Although you can make these classic Moroccan shortbread cookies plain, they're so much better with crunchy, nutty additions of unhulled sesame and almonds. Use one or the other, or both.
As with so many other ghoribas, the cookies are easily made by shaping the dough into balls which get flattened slightly. Those cracks you see on the surface are highly desirable and are, in fact, what distinguish this shortbread ghoriba as bahla, a Moroccan Arabic term that means silly. Some might debate whether it's silly that a cookie should bake with cracks, or silly because the cracks resemble crooked smiles, but you probably won't care once you bite into all that crunchy yet melt-in-the-mouth shortbread goodness.

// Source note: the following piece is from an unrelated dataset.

CaNi3ZnAl (P2/m)

The starting structure is a calculated one, made by putting other elements into a structure from the Materials Project or the Crystallography Open Database and relaxing it with the learned potential PET-OMat.

Method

Silliness aside, if your shortbread ghoriba do not have cracks, such as those shown in the Ghoriba with Toasted Sesame Recipe, they shouldn't be called bahla. Little attention has to be given to the texture of the dough to get those cracks.
Some recipes call for resting the dough several hours or overnight, then kneading single acting baking powder into the dough shortly before shaping and baking. This recipe doesn't require that resting step, but the dough must be worked a long time by hand or with a stand mixer to achieve the correct consistency.
Traditionally Ghoriba Bahla were baked on a molded baking sheet which yields cookies with a concave bottom. Nowadays, however, many home bakers use a conventional baking sheet instead. You can see the special pan in the photo tutorial, How to Make Ghoriba Bahla.
Make the Dough
- Ahead of time, toast the sesame by spreading the seeds in a single layer and baking in a 400 F (200 C) oven for about 10 minutes; let cool. Blanch and fry the almonds, then grind coarsely.
- Combine the sugar, butter, and oil in a large bowl.
- Mix in the sesame seeds, almonds, and vanilla sugar.
- Mix in about half of the flour and the baking powder. When combined, use your hands to work in enough of the remaining flour to make a dry, crumbly mixture.
- Use a stand mixer and paddle attachment to mix the dough on the lowest speed for 10 minutes, or knead by hand for 20 minutes, to make a dough that clumps together but is not so moist as to form one uniform mass. If the dough seems to be too moist, add a little flour. Conversely, if the dough remains too dry and crumbly to pack into a ball easily, then add a tablespoon or two of oil. In either case, allow ample mixing time to blend any additions fully throughout the dough.
Shape and Bake the Cookies
- Preheat your oven to 338 F (170 C). If you don't have a special ghoriba mold, line a regular baking sheet with parchment paper. There is no need to grease the ghoriba mold.
- Take a portion of dough and squeeze it in your hand to compress and mold it. Shape it into a 1 1/2" (3.5 cm) ball, then flatten it in your palm to a smooth disc shape. Correct any cracked edges.
- Gently press the cookie onto the molded pan or place on your prepared pan. Repeat with the remaining dough. Plan to bake in batches.
- Place the baking rack to its lowest position and turn on the broiler. Bake the cookies for 5 or 6 minutes, then turn off the broiler and move the cookies to the upper third of the oven. Continue baking for another 15 minutes, or until the cookies are lightly colored with crackled tops.
- Remove from the oven and allow the cookies to cool a few minutes on the pan. Transfer them to a rack to cool completely before storing in an airtight container with wax paper or plastic between layers.
- Instead of using both the broiler and baking method, you can simply bake the cookies at 400 F (200 C) in the upper third of the oven for about 15 to 20 minutes, or until lightly colored with cracked tops.
- How dark to make the cookies is up to you. Traditionally, most shortbread recipes require baking until set and barely colored, but many Moroccans consider pale cookies to be under baked. These should be baked long enough to achieve a dry crumb at least, but many cooks prefer to continue baking to a golden hue. Take care not to burn them.
- If using the specially molded pan, the dough may be shaped into flatter discs (be sure the edges aren't cracked) with thinner edges to achieve a more dramatic hollowed-out bottom.
- If time allows, bake a few test cookies to see how your dough reacts in your oven. My current oven, for example, heats differently than other ovens I've had, requiring that I bake cakes, cookies, and bread in the upper third of the oven rather in the middle.